From 2fb319a3f12b41fcf3a72beb9dc0a79960313750 Mon Sep 17 00:00:00 2001
From: Daniil Komarevtsev <komarevtsev@yandex-team.ru>
Date: Thu, 29 Aug 2024 12:17:18 +0000
Subject: [PATCH] Dynamic IO mirroring in mirror disks proposal

---
 .../storage/dynamic_io_mirroring_proposal.md  | 125 ++++++++++++++++++
 1 file changed, 125 insertions(+)
 create mode 100644 doc/blockstore/storage/dynamic_io_mirroring_proposal.md

diff --git a/doc/blockstore/storage/dynamic_io_mirroring_proposal.md b/doc/blockstore/storage/dynamic_io_mirroring_proposal.md
new file mode 100644
index 0000000000..e0b73708ca
--- /dev/null
+++ b/doc/blockstore/storage/dynamic_io_mirroring_proposal.md
@@ -0,0 +1,125 @@
+# Dynamic mirroring of IO requests in mirror-[2,3] disks proposal
+
+## Problem
+
+Right now, mirror disks work on top of nonreplicated partitions. Write requests are simply copied for each replica. Read requests performed on one of the replicas chosen by round-robin.
+If one of the agents becomes unavailable due to e.g. host or network malfunction, all writes are blocked and the bandwidth of reads is reduced by several orders of magnitude. IO unlocks either because the agent became online again or the DiskRegistry declared the host unavailable and reallocated the volume (with the subsequent start of the migration).
+
+## Overview
+
+The reads issue can be solved easily by removing the unavailable agent from the round-robin. Writes, on the other hand, are a little bit trickier.
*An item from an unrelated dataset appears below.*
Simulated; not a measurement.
{"formula": "CaCoN", "space_group": "P4/mmm", "property": "electric field gradients and quadrupole couplings", "method": {"name": "r²SCAN", "program": "dft", "known_error": "In our tests on 74 crystals, none a known magnet or with a U, 83 quadrupole couplings lay typically 10% from the measured ones, but small ones can be far off, and in four salts with nearly degenerate d orbitals Fe's Mössbauer splittings were mostly 1.6 to 3 times too large."}, "notes": ["The gradients are for atoms at rest. Vzz is the tensor's principal value of largest size. A coupling is the size of eQVzz/h, for the isotope's tabulated quadrupole moment Q (Stone, IAEA, INDC(NDS)-0833, 2021).", "The gradients are those of the magnetic state, whose order, uneven filling of the orbitals or slight distortion can give a site a gradient or an asymmetry that the structure's symmetry forbids. Where it makes a site's atoms differ, the largest is given. An NQR line leaves out the hyperfine field of that order, which would split it.", "The remaining notes are on the crystal's structure and ground state.", "r²SCAN can choose the wrong magnetic order, or give one to a crystal that really has none."], "caution": "The crystal's structure or ground state is in some doubt; see the notes after the results.", "values": {"sites": {"Ca": {"Vzz_1e21_V_per_m2": 5.26, "asymmetry": 0.0, "isotope": "43Ca", "quadrupole_coupling_size_MHz": 5.19, "highest_NQR_line_MHz": 1.11}, "Co": {"Vzz_1e21_V_per_m2": 0.59, "asymmetry": 0.0, "Vzz_axis": "along c (towards a neighbouring N)", "isotope": "59Co", "quadrupole_coupling_size_MHz": 5.96, "highest_NQR_line_MHz": 1.28}, "N": {"Vzz_1e21_V_per_m2": -2.49, "asymmetry": 0.0, "isotope": "14N", "quadrupole_coupling_size_MHz": 1.23, "highest_NQR_line_MHz": 0.923}}}, "structure": {"cell": {"a": 3.574, "c": 3.528}, "sites": [["Ca", "1a", 0, 0, 0], ["Co", "1d", 0.5, 0.5, 0.5], ["N", "1c", 0.5, 0.5, 0]], "relaxed_in": "r²SCAN", "starting_structure": "a calculated one from the Alexandria database"}, "ground_state": {"method": "r²SCAN", "program": "dft", "energy_above_hull_meV_per_atom": 23, "magnetic_order": "antiferromagnetic"}, "notes_on_the_results": {"notes": ["By Löwdin's projections, Co's d orbitals hold 7.68 electrons, and dxy + dx²−y² − (dxz + dyz)/2 − dz² is +1.02, with z along the axis of Vzz. These counts move charge from anions to cations, so they compare only between sites with like neighbours, and to about 0.03 electron. A positive imbalance makes Vzz more positive, but uneven p orbitals, which aren't counted, often outweigh it.", "The remaining notes are on the crystal's structure and ground state.", "The crystal lies 23 meV per atom above another structure of this formula, one built by analogy with a form of CaNiN, in space group P4_2/mmc.", "Calculated moments can open a gap as narrow as this crystal's in one that is really a metal, as r²SCAN's do in TaSe₂, though a real gap may also be wider."]}, "run_times": {"this_property": ["r²SCAN single point with electric field gradients (6 atoms, 432 k-points, spin-polarised): 14 s on 4 vCPUs (AMD EPYC).", "r²SCAN single point (6 atoms, 432 k-points, spin-polarised): 15 s on 4 vCPUs (AMD EPYC).", "Together these used 1.9 vCPU-minutes."]}}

Our suggestion — is to continue to write on two good replicas and store a dirty blocks map while the agent is unavailable. If it becomes online after just a small delay, we will migrate dirty blocks from the good replicas.
+
+Since we deal with nonreplicated disks, we can't afford to store the map in the persistent DB. We will store the fact (and indexes of the lagging agents) that a disk is not mirroring its IO to all replicas. If this flag is set at the start of the service, the resync process will be started. The `VolumeActor` will store the data and decide whether it's possible to ignore a bad replica.
+
+`NonreplicatedPartition` is already tracking the response times of devices. An agent will be declared as unavailable once one of its devices has not responded for some time. The plan right now is to start from 5 seconds and slowly bring it down to values that are unnoticeable to users.
+
+Note that we make an assumption, that if one of the agent devices becomes unresponsive, it probably means that the other are too. There is no such guarantee, of course. Technically long response times could indicate a faulty SSD. But in that case, after volume reallocation lagging behind devices will resync.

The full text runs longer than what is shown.